I keep starting to write about The Adventures of Augie March by Saul Bellow and deleting everything. Too boring or book report-ish. I’m flummoxed by how good the book is. Anything I say will just muddle it up. So I’ll limit this to a few quick thoughts.
This book is a fascinating look at 1920s-1940s middle America. We idealize the past as Simpler Times but it’s more like different times. Life is not simple for Augie and his family and friends. The challenges they face are quite different than today (for example, they didn’t have the pleasure of the Magical Verizon Time Window, where you sit in your house and wait and wait and wait for a technician to come galloping over the horizon on a unicorn to fix all your tv, phone, and internet problems. But I digress.) The problems Augie and his family and friends face are no less complicated, though. Well, it is the Great Depression and all. Not really the most jolly, carefree time.
Augie doesn’t have a formal college education and holds about 10,000 jobs over the course of the book. (And some of them are crazy! He trains an eagle!) None of these jobs define him. You know when you meet someone for the first time and they ask, “So what do you do?” Augie would have this litany of things.

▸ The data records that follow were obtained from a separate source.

Machine-learning estimates (not calculations)

When a single tellurium impurity atom in Ru (No. 223) is calculated with ML-DFT-r2SCAN, the solution energy relative to the elemental solute is 1.5 eV.
When NaSbF4 (No. 14) is calculated with ML-r2SCAN+rVV10, the hole effective mass m_h* is 4 mₑ.
When GdIn(AsO4)2 (112) (No. 12) is calculated with ML-DFT-r2SCAN, the E_vac − E_VBM is 7.6 eV.
We ran ML-DFT-r2SCAN on Rb2PO3 (No. 12) and found that its B_0 is 32 GPa.
We ran ML-DFT-r2SCAN on the (132) surface of Pb2BiF (Cmcm) and found that its surface energy per unit area is 0.2 J/m2.
We ran ML-DFT-r2SCAN on HfCoRuSn (No. 65) and found that its ΔH_f is -0.4 eV atom⁻¹.
When a-Se-Ge-In (23 at.% Ge and 18 at.% In, balance Se) is calculated with ML-r2SCAN+rVV10 (remark: a learned potential made the glass), the energy of formation from the elements is -0.4 eV atom⁻¹.
We ran ML-RPBE on the (0001) surface of NaBa3TaS6 (R-3c) and found that its DFT (RPBE) adsorption energy for H* is 0.7 eV.
We ran ML-r2SCAN+rVV10 on CdSiAsP (No. 9) and found that its isotopically pure average lattice thermal conductivity at room temperature (r2SCAN, BTE) is 10 W/(m·K).
When Hg0.5625Zn0.4375Te/Cd0.6875Mg0.3125Te on CdTe(001) is calculated with ML-HSE06 + spin-orbit coupling (remark: this method failed a lab check), the valence band offset of Hg0.5625Zn0.4375Te with respect to Cd0.6875Mg0.3125Te is 0.6 eV.
When the Ga vacancy in LiZn2GaSe4 (No. 121) is calculated with ML-DFT-HSE06 (remark: further charges may be stable), the acceptor ionization energy (0/-) is 1.1 eV.
We ran ML-DFT-r2SCAN on BGa6Ag (No. 123) and found that its Drude plasma frequency is 6.4 eV.
We ran ML-DFT-HSE06 on RbCs2H3 (No. 71) and found that its estimated band gap E_g is 3.3 eV.
When Y3AsS2 (No. 71) is calculated with ML-r2SCAN+rVV10, the B_0 is 94 GPa.
When BeSnO3 (No. 160) (temperature: 300) is calculated with ML-r2SCAN+rVV10, the isotopically pure average lattice thermal conductivity at room temperature (r2SCAN, BTE) is 26 W/(m·K).
We ran ML-DFT-r2SCAN on Gd24Dy7BiO48 (Ia-3) and found that its clamped-ion permittivity ε_∞ computed with the r2SCAN functional is 4.0.
When BaSrHfGaN4 (No. 2) is calculated with ML-DFT-r2SCAN, the average electron effective mass is 1.8 mₑ.
We ran ML-DFT-r2SCAN on the (10-14) surface of CdInSbTe (R3m) and found that its surface energy per unit area is 0.4 J/m2.
When CdS/Al0.25Ga0.75As0.0625Sb0.9375 grown on GaSb(001) is calculated with ML-HSE06 + spin-orbit coupling (remark: this method failed a lab check), the valence band offset of CdS with respect to Al0.25Ga0.75As0.0625Sb0.9375 is -1.7 eV.
We ran ML-r2SCAN+rVV10 with HSE06 band edges on Zr3GeO8(001) (I-42m) covered by LaS(100) (Fm-3m) (remark: this method failed a lab check) and found that its barrier height Φ_Bn is 1.0 eV.
When La4P2O (103) (No. 139) is calculated with ML-RPBE, the DFT (RPBE) adsorption energy for N* is -2.2 eV.
We ran ML-DFT-r2SCAN on Mn2PtGe (No. 123) and found that its B_0 is 125 GPa.
We ran ML-DFT-r2SCAN on MgScRhS4 (No. 74) (at T = 300 K) and found that its κ_lat without phonon-isotope scattering is 14 W/(m·K).
We ran ML-DFT-r2SCAN on Dy2Ni3Ti (No. 166) and found that its Drude plasma frequency is 3.7 eV.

I was struck by how many opportunities there were available to a person without a college education back then. Sadly, that is no longer the case.

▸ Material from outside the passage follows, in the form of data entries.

- Al2MnPd4W (space group P4/mmm): ML-r2SCAN meta-GGA reflectance (650 nm) 55.5 %
- As2GePd8 (space group C2/m): ML-r2SCAN meta-GGA reflectance (650 nm) 56.6 %
- Ge3PS4Sc8 (space group R-3m): ML-r2SCAN meta-GGA reflectance (650 nm) 42.0 %
- CaHf13Sn9 (space group P-6m2): ML-r2SCAN meta-GGA reflectance (650 nm) 49.9 %
- AgAu3Mg (space group P21/m): ML-r2SCAN meta-GGA reflectance (650 nm) 86.2 %
- ordered La4BeAl7Ag4Sn3.5Ge0.5 (space group I4mm): ML-r2SCAN meta-GGA reflectance (650 nm) 56.2 %
- Al3LaNi (space group Pnma): ML-r2SCAN meta-GGA reflectance (650 nm) 52.7 %
- MgRbSn (space group F-43m): ML-r2SCAN meta-GGA reflectance (650 nm) 26.6 %
- Ni2P4Rb (space group I4/mmm): ML-r2SCAN meta-GGA reflectance (650 nm) 39.9 %
- AlBiNi (space group F-43m): ML-r2SCAN meta-GGA reflectance (650 nm) 52.6 %
- RhSnZn (space group P42/mmc): ML-r2SCAN meta-GGA reflectance (650 nm) 52.7 %
- Ga2HfNi (space group Cmcm): ML-r2SCAN meta-GGA reflectance (650 nm) 53.4 %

Augie frustrates me sometimes because he doesn’t do what I think he should do. Sometimes he is presented with these choices where he would just make his life So.Much.Easier if he did the easy thing, but no. Instead he turns the easy decision down every time. I’m glad that I managed to like the book even though the main character got on my nerves a bit.
This book was absolutely worth reading and it’s one of those books I keep turning over and over in my head thinking about it. I don’t even want to start Adam Bede yet because I want to reflect a while on this one.